According to reporting from Gambling911 [1], the raid reportedly centers on the establishment’s liquor license, not on the legality of the poker games themselves. That distinction matters enormously under Texas law, where the line between legal card room operation and illegal gambling has always been razor-thin. The TABC is the state agency responsible for regulating the sale and service of alcohol, and any violation of licensing conditions can trigger enforcement action with serious operational consequences.
Doug Polk, who built his brand as a high-stakes cash game player and YouTube personality before co-founding The Lodge, took to social media almost immediately after the raid became public. He described the action as a “witch hunt” and moved quickly to reassure the club’s player base that their funds held at the venue remain secure. His response was fast, direct, and clearly aimed at preventing a bank-run style panic among members.
Who Owns The Lodge Card Club
The Lodge Card Club is co-owned by three figures who collectively command millions of followers across YouTube and social media. Doug Polk is the most prominent, known globally for his high-stakes poker content and his 2021 heads-up match against Daniel Negreanu. Brad Owen and Andrew Neeme are both celebrated for their poker vlog content, having documented the live poker grind for years before transitioning into venue ownership.
The trio opened The Lodge with an explicit goal: build a world-class poker room in Texas that could compete with the best card clubs in California and Nevada. By most measures, they succeeded. The venue attracted major tournament series, professional players, and a loyal recreational player base. The involvement of three social media-native owners also meant the club had an unusually direct communication channel to its community, which Polk activated immediately after Tuesday’s raid.
WPT Tournament Cancelled and Players Left in Limbo
The Immediate Fallout for Competitors
The most concrete casualty of the raid was a World Poker Tour (WPT) tournament scheduled to take place at The Lodge the weekend immediately following Tuesday’s enforcement action.

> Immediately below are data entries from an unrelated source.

First-principles data

P_i in zincblende gallium antimonide (F-43m, #216) was studied in DD-RSH-CAM, where its distance from the P atom to its nearest neighbour, Ga (charge +1) equals 2.27 Å, its distance from the P atom to its nearest neighbour, Ga (charge 0) equals 2.27 Å and its distance from the P atom to its nearest neighbour, Ga (charge -1) equals 2.24 Å.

Task: estimate the DFT-r2SCAN result for Ni4SnSiO8 (F-43m) (at 8 GPa).
Answer: net magnetic moment 0.57 μB/atom

Task: estimate the DFT-PBEsol result for rhombohedral FeNi5Te6 (No. 148).
Answer: net magnetic moment 0.05 μB/atom

Task: estimate the rVV10 result for hexagonal VTe2 (No. 186).
Answer: net magnetic moment 0.39 μB/atom

Task: estimate the DFT-HSE06 result for cubic ZrCo4Cu (No. 216).
Answer: net magnetic moment 1.07 μB/atom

Simulation summary

wurtzite lanthanum nitride
functional: optB88-vdW
volume per atom: 21.8 Å³/atom
measured: LaN (Fm-3m): volume = 18.62 Å³/atom (diffraction)

Y4RuNi intermetallic in No. 97
functional: r2SCAN+rVV10
electronic density of states near the Fermi level (within about 0.4 eV): 1.044 states/eV per atom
| Compound | Case | Method | Remark | Result |
|---|---|---|---|---|
| reaction Ti(CH3CH(CH3)O)2* + H* → Ti(CH3CH(CH3)O)* + CH3CH(CH3)OH* on N/Ti-terminated TiN(100) | - | RPBE//rev-vdW-DF2 | this method puts whole depositions too far uphill | reaction energy E_rxn, non-interacting separate adsorbates 1.82 eV |
| bare MgO(100) | etch step *OH + *OH → *O + H2O(g) (H2O forming from OH and a neighbouring OH; once the site has reacted with 2 HF), 1.41 nm² cell | RPBE//r²SCAN+rVV10 | not checked against measurements; the initial surface may have a lower form | net energy change of the reaction ending in isolated products 0.53 eV; reaction energy (to the adsorbed products, before desorption) -0.45 eV |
First-principles data

Crystal, Space group, Method, Volume [Å3/atom]
FeCo4Ga5, P4/mmm, SevenNet-l3i5 (machine-learned potential), 12.0
tetragonal Ba₅Bi₂OSe, "P4/mmm, no. 123", SCAN, 37.8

The WPT event was cancelled outright, leaving registered players scrambling for information about refunds, rebooking, and alternative arrangements. For many players, a WPT stop represents months of planning, travel bookings, and buy-in funds already committed.
The WPT is one of the most prestigious tournament circuits in live poker, and its events regularly draw fields of hundreds of players with prize pools reaching into the millions of dollars. Cancelling a scheduled stop is not a routine occurrence. The last-minute nature of this cancellation, triggered by a government raid rather than a logistical issue, makes it particularly damaging to the club’s reputation as a reliable tournament host. Players who traveled from out of state faced the most acute disruption.

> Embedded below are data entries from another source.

| formula | symmetry | theory | remark | result |
|---|---|---|---|---|
| K4CdNp3O12 | Im-3m | r²SCAN | - | calculated band gap 1.72 eV |
| Ti2CoAs | P21/m | r²SCAN | - | maximum sphere-projected spin moment 0.39 Bohr magnetons |
| Li2PbUCl8 | P-1 | r2SCAN+U | - | Li–Cl nearest-neighbor distance 2.34 Å; U–Cl nearest-neighbor distance 2.60 Å; Pb–Cl nearest-neighbor distance 2.83 Å |
| Rh4PdZn5 | P4/mmm | r²SCAN | - | Bader volume averaged over Rh sites 16.2 Å3; Bader volume averaged over Pd sites 16.5 Å3; Bader volume averaged over Zn sites 10.6 Å3 |
| Zr4RuRh3 | P4/mmm | r²SCAN | - | unscreened Drude plasma frequency ħω_p 5.68 eV; lowest plasmon energy ħω_pl 11.42 eV; localized surface plasmon resonance quality factor −ε1/ε2 at 633 nm 0.10; opaque-surface solar absorptance α_sol 41 %; T_vis of a 10 nm film 38 %; width of the hyperbolic region 0.00 eV |
| Y2ZrS5 | Cmcm | r2SCAN+rVV10 | - | calculated hydrostatic deformation potential of the lowest direct gap (dE/d ln V) 2.50 eV; B 59.9 GPa |
| Na2PbMgF6 | R3 | r²SCAN | - | r²SCAN bandgap excluding SOC 5.23 eV |
| La3Pt4Si4 | Immm | r²SCAN | - | intensity reflection coefficient at 450 nm 36 %; intensity reflection coefficient at 550 nm 38 %; intensity reflection coefficient at 633 nm 47 %; intensity reflection coefficient at 650 nm 48 % |
| Mg7Ag2Zn2 | Imm2 | r²SCAN | - | elastic modulus c44 0.3 GPa; elastic modulus c55 10.6 GPa; elastic modulus c66 31.0 GPa |
| Ir2SnSb | Pmc21 | r²SCAN | - | unscreened Drude plasma frequency ħω_p 3.70 eV; minimum principal-axis bare plasma energy ħω_p,min 2.96 eV; lowest plasmon energy ħω_pl 19.45 eV; opaque-surface solar absorptance α_sol 47 %; T_vis of a 10 nm film 26 %; width of the hyperbolic region 0.00 eV |
| cesium hexaiodotellurate | Fm-3m | r2SCAN+rVV10 | - | number of 5p electrons per cesium atom in filled states 6.0; cesium 5p band centre (filled states only, valence band top at zero) -7.39 eV; number of 5s electrons per tellurium atom in filled states 2.0; tellurium 5s band centre (filled states only, valence band top at zero) -11.28 eV; number of 5p electrons per tellurium atom in filled states 3.2; number of 5p electrons per iodine atom in filled states 5.4 |
| Y2TiSi2 | P4/mbm | r²SCAN | - | atomic volume 21.3 Å^3/atom |
| Mg14NiMnO16 | Pmmm | r2SCAN+U shifted to the HSE06 gap | - | index of refraction for a-polarized light (589 nm) 1.76; b-axis refractive index at 589 nm 1.79; nc(589 nm) 1.74 |
| SrY5Bi6 | C2/m | r2SCAN+rVV10 | - | Drude plasma energy ħΩ_p 2.74 eV; Fermi-surface rms average of vF 6.67 ×10⁵ m/s; ρλ 45.6 ×10⁻¹⁶ Ω m²; minimum plasma frequency 2.71 eV; largest principal plasma frequency 2.76 eV; resistivity–mean free path product along the best axis 45.2 ×10⁻¹⁶ Ω m² |
| In9GaSn2 | Pmmm | r²SCAN | metallic, and in good metals electrons carry most of the heat | bulk modulus divided by modulus of rigidity 7.63; longitudinal wave speed cL 2.68 km/s; shear-wave speed cs 0.90 km/s; average speed of sound 1.02 km/s; characteristic Debye temperature Θ 103 K; κL,min 0.28 W/m·K |
| FeAlSi | I4mm | r²SCAN | - | average Bader charge of Fe -1.08 e; average Bader charge of Al 1.97 e; average Bader charge of Si -0.89 e |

{"compound": "Al2NP", "space_group": "P3m1", "system": "Se substituting for P, 1 in 9", "method": "PBE", "remark": "doubtful: it includes the strain energy of another functional's geometry", "energy of substitution [eV]": 0.26}
{"compound": "Hf₃ZrN₄Cl₄", "space_group": "Cm", "system": "atomically thin sheet, 2 monolayers", "method": "optB88-vdW", "electron effective mass m* [m_e]": 0.62}
{"compound": "Ta₃NbS₈", "space_group": "Cm", "system": "V_S (q = 0) (site 4 of 4), 24 atoms/cell", "method": "PBE+D3(BJ)", "remark": "doubtful", "DOS near E_F (about ±0.4 eV) [states/eV per atom]": 0.515}
{"compound": "rock-salt InP", "space_group": "Fm-3m", "system": "(110) surface, 3.9 Å film", "method": "revPBE", "DOS near E_F (about ±0.2 eV) [states/eV per atom]": 0.226}
{"compound": "Te₅Se₃", "space_group": "Pm3̄m", "method": "LDA", "remark": "doubtful: it includes the strain energy of another functional's geometry", "heat of formation [eV/atom]": 0.04}
{"compound": "(110) RuCuAl surface", "space_group": "F4̄3m", "system": "6.0 Å thick film", "method": "PBEsol", "E_vac − E_F [eV]": 4.51}
{"compound": "SiGe", "space_group": "Cm", "system": "neutral Si vacancy (site 2 of 6), 36-atom cell, Ge-rich", "method": "PBE", "formation energy E_f [eV]": 2.76}
{"compound": "CuZn2As2O8", "space_group": "P-1", "system": "(001) surface, 12.6 Å film", "method": "PBEsol", "surface formation energy [J/m2]": 0.29}
{"compound": "(112̄0) CaGa₂As₂ surface", "space_group": "R3̄m", "system": "8.1 Å thick film", "method": "PBEsol", "ionisation energy [eV]": 3.75}
{"compound": "Pd", "system": "(10-10) film, about 9 Å thick, with Cu for the outermost Pd", "method": "r2SCAN", "E_vac − E_F [eV]": 4.77}
{"compound": "BaSrIn₂O₅", "space_group": "Cm", "method": "SevenNet-0 (machine-learned potential)", "heat of formation [eV/atom]": -2.11}
{"compound": "ZrTiSeS₃", "space_group": "Amm2", "method": "MACE-MPA-0 (machine-learned potential)", "remark": "doubtful: the cell and its end members may not have kept one structure", "mixing enthalpy with respect to Cmmm ZrTiS₄ and Cmmm ZrTiSe₄ [meV per atom]": -8.733}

Polk’s public assurance that player funds are safe addresses a specific fear: that money held in player accounts or as tournament buy-ins at The Lodge could be frozen or seized as part of the enforcement action. His rapid communication likely prevented significant reputational damage beyond what the raid itself caused, though the cancellation of a WPT event is a blow that will take time to recover from regardless of how the underlying legal dispute resolves.

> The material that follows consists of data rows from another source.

We ran HSE06 on tetragonal iron trigallide (FeGa3) (space group P42/mnm, no. 136) and found that its calculated smallest direct band-gap energy Eg,dir is 1.54 eV and its calculated band gap with SOC is 0.96 eV.
When tetragonal Ag4O3 (space group I41/amd, no. 141) is calculated with r2SCAN, the ΔEf is -0.14 eV atom⁻¹.
We ran Boltzmann equation in r2SCAN on BaCaGe (space group Pnma) and found that its relative coherence contribution to the lattice thermal conductivity at 300 K (r2SCAN) is 7.50 %, its r2SCAN Boltzmann-transport lattice thermal conductivity anisotropy (highest/lowest direction) at 300 K is 1.21, its lattice thermal conductivity along the least conductive direction at 300 K (BTE, r2SCAN) is 1.23 W/m-K, its r2SCAN average phonon linewidth-to-frequency ratio at 300 K is 2.3 % and its κl,avg (300 K, phonon BTE, r2SCAN) is 1.35 W/m-K.
We ran r2SCAN on the (100) surface plane of tetragonal Fe7Ga (space group I4/mmm, no. 139) and found that its γ_surf is 2.33 J/m^2.
When rhombohedral Bi4Te3S3 (space group R3m, no. 160) is calculated with r2SCAN, the r2SCAN electron-phonon coupling constant λ at a doping of 0.05 electrons per atom is 0.48, the r2SCAN logarithmically averaged phonon energy ħω_log with 0.05 added electrons per atom is 6.8 meV, the Tc (anisotropic, r2SCAN, 0.05 e⁻/atom doping) is 0.7 K and the r2SCAN superconducting transition temperature at a doping of 0.05 electrons per atom is 0.6 K.
When tetragonal PbBiS2F (space group P4/nmm, no. 129) is calculated with optB86b-vdW, the ρ is 7.30 g/cc and the formation energy with respect to competing phases is 12 meV/atom.
When tetragonal Be5Te3Se2 (space group I-4m2, no. 119) is calculated with r2SCAN, the V/N is 20.5 Å³ per atom.
When rhombohedral BiZnO3 (space group R3, no. 146) is calculated with AMSET without the carriers' screening of phonons (r2SCAN's bands fitted to HSE06's, with spin-orbit coupling), the μh (AMSET, 600 K) is 1 cm²/Vs, the maximum p-type power factor at 600 K from AMSET is 3.3 μW/(cm K²), the p-type Seebeck coefficient S (10¹⁹ cm⁻³, 600 K, AMSET) is 532 μV/K, the maximum p-type thermoelectric figure of merit at 600 K (assumed κL) is 0.19, the AMSET-calculated p-type mobility at 600 K along the axis with the second-highest mobility is 1 cm²/Vs and the intrinsic hole–polar-phonon scattering rate at 600 K is 495.8 per ps.
We ran r2SCAN on hexagonal CoRu7 (space group P-6m2, no. 187) and found that its magnetic moment is 0.00 μ_B/atom.
When ZrMn6GaSn5 (space group P-6m2) is calculated with r2SCAN, the bulk elastic modulus is 70 GPa.
We ran Meep, on r2SCAN on orthorhombic Ba6Cd2Zn (space group Fmmm, no. 69) and found that its 248 nm extinction ratio as a wire-grid polarizer is 7.4 dB and its transmittance of the wire-grid polariser at a wavelength of 248 nm is 31 %.
We ran r2SCAN on C15 TiCr2 and found that its V/N is 13.2 Å³ per atom. Experiment gives TiCr2 (P63/mmc) a volume of 14.05 Å³/atom (diffraction).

First-principles data

Within HLE17, a substitutional niobium impurity at the barium site in Ba2BiO6Ta (R-3, No. 148) (sublattice concentration 1/6) is found to have a total spin magnetic moment of the cell of 1.043 Bohr magnetons and a maximum local spin moment of 0.338 Bohr magnetons.

Within r2SCAN+rVV10, a (1 1 0) slab of Ag4AlAu5 (P4/mmm, No. 123) (8.3 Å thin film) (remark: doubtful) is found to have an electronic density of states near the Fermi level (within about 0.2 eV) of 0.236 states/eV per atom.

AgAu2Cd3Y3 (P-62m, No. 189) was studied in DFT (PBEsol), where its mean atomic volume equals 21.9 Å3/atom.

Within DFT (PBEsol), Co5IrSc6 (Cmmm, No. 65) is found to have a ΔH_f of -0.47 eV atom⁻¹.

The Broader Ripple Effect on Texas Poker
The Lodge is not just any card club. It functions as something of a flagship for the argument that Texas can support a legitimate, professionally run poker industry without full legislative authorization of gambling. When the state’s most prominent poker venue gets raided, every other card club operator in Texas takes notice. The raid sends a signal that even high-profile, well-resourced operations are not immune to enforcement action.
Texas currently has dozens of card clubs operating under a legal framework that permits charging players for time or seat rental rather than taking a rake directly from pots. This model has been tested repeatedly in Texas courts, with mixed results. The TABC’s involvement in this particular raid, focused on a liquor license rather than the gambling question directly, suggests regulators may be using ancillary licensing mechanisms to apply pressure on venues they cannot easily shut down on gambling grounds alone.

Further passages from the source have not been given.